EXERCISE: According to the article on Pin Up! The Movie, what title do four women in Denver compete for? Please give only its name.

EXCERPTED TEXT:
“I think pin ups are kind of badass,” laughs director Kathleen Ryan. “They’re tough, savvy and fully aware of what their image can do. Marilyn Monroe – she knew what she was doing in those pictures.”
Pin Up! The Movie, directed by Colorado based film maker Kathleen Ryan, is a new documentary exploring the past and present world of the pin up.
The film looks back on the history of the genre – its art, its personalities, its role in WWII, and its place in society then and now. Pin Up! The Movie also explores the way in which the form has evolved into the 21st century by way of two interrelated stories. In one, four women in Denver compete for the title of Miss 1940s White Christmas Ball. In the second, established pin up photographer Mitzi Valenzuela hunts down a new model for a magazine photo shoot.
Pin Up! The Movie is fast, flirtatious, smart and seductive. In short, it’s a pin up explosion!
But first of all, what exactly is a pin up? Why all the hoo-ha? Who gives a hoot about suggestion and hilarity when we live in an era of adult movies and 24 hour profanity?
“To me, a pin-up is brave, confident, driven, loyal to her craft and takes pride in all things she does,” says Colorado based burlesque performer Ginger Rose, one of the many colourful stars of Pin Up! The Movie. “A pin-up encourages women to remember that they are beautiful and feminine, no matter what they feel, no matter your shape or size. She is a timeless symbol of femininity and beauty. ”
It’s easy to look at pin ups – the faces, the poses, the naughtiness and merriment and dismiss the genre as something lightweight, flippant and fun. But dig a little deeper and you’ll discover that pin ups fought WWII and won, kept freedom flying before the sixties came along, and importantly, pin ups represented an era when women were allowed a form of personal liberation previously unavailable to them.
The same can be said of today, where the groundwork of independence laid down in the 40s is still carried on through racial diversity, celebration of differing body types, and women’s control over how their image is seen and enjoyed.
The story of the pin up is one hell of a show. So pin the f*** up and enjoy the ride…
Pin the f*** up!
In the 1940s, pin ups and pin up art came to the fore in the fight against the axis powers during WWII – playing an incredibly vital role as propaganda and recruitment tools, or morale boosters for the boys overseas in the shape of posters, magazines, and aircraft nose cone art. The rise of Esquire magazine coincided with this era, which helped to spread the image of the pin up far and wide. There probably wasn’t an allied fox hole, gun turret, rec room or cockpit in WWII without one.
As for the attitude, the original pin ups mixed the tease of burlesque, the blue collar brashness of the factory worker, the pioneering spirit of the gold rush, and the independence of the suffragette movement. They were tough, brazen, playful and beautiful – real life ball breakers and fly by night heart takers.
The imagery of the pin up, as it was back in the 1940s, featured work by pin up artists such as Alberto Vargas, Gil Elvgren, George Petty, Joyce Ballantyne and Zoe Mozert. Famous photographic pin ups of the era included actresses such as Betty Grable and Rita Hayworth.

In today’s media, the legacy of the pin up era can be seen in the styles of American music artists like Madonna, P!nk, Christina Aguilera, Gwen Stefani, and Katy Perry. Likewise actresses and comediennes like Tina Fey and Zooey Deschanel. Not to mention the work of German fashion photographer Ellen von Unwerth, burlesque stars such as Dita von Teese, and the late British soul singer, Amy Winehouse.

EXTRACTED MATERIAL:
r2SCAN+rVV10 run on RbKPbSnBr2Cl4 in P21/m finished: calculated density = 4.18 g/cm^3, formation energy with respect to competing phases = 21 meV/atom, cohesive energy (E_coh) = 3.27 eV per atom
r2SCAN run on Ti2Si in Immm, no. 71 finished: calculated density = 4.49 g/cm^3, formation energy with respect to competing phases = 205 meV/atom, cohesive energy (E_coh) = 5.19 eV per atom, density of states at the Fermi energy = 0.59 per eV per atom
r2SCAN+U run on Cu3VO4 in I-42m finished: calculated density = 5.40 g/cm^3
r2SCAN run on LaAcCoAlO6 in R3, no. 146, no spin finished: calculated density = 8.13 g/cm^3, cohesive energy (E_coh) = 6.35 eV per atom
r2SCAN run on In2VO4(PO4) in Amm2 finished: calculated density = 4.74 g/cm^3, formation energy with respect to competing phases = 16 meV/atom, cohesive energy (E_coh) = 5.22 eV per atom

SOLUTION TO THIS TASK: Miss 1940s White Christmas Ball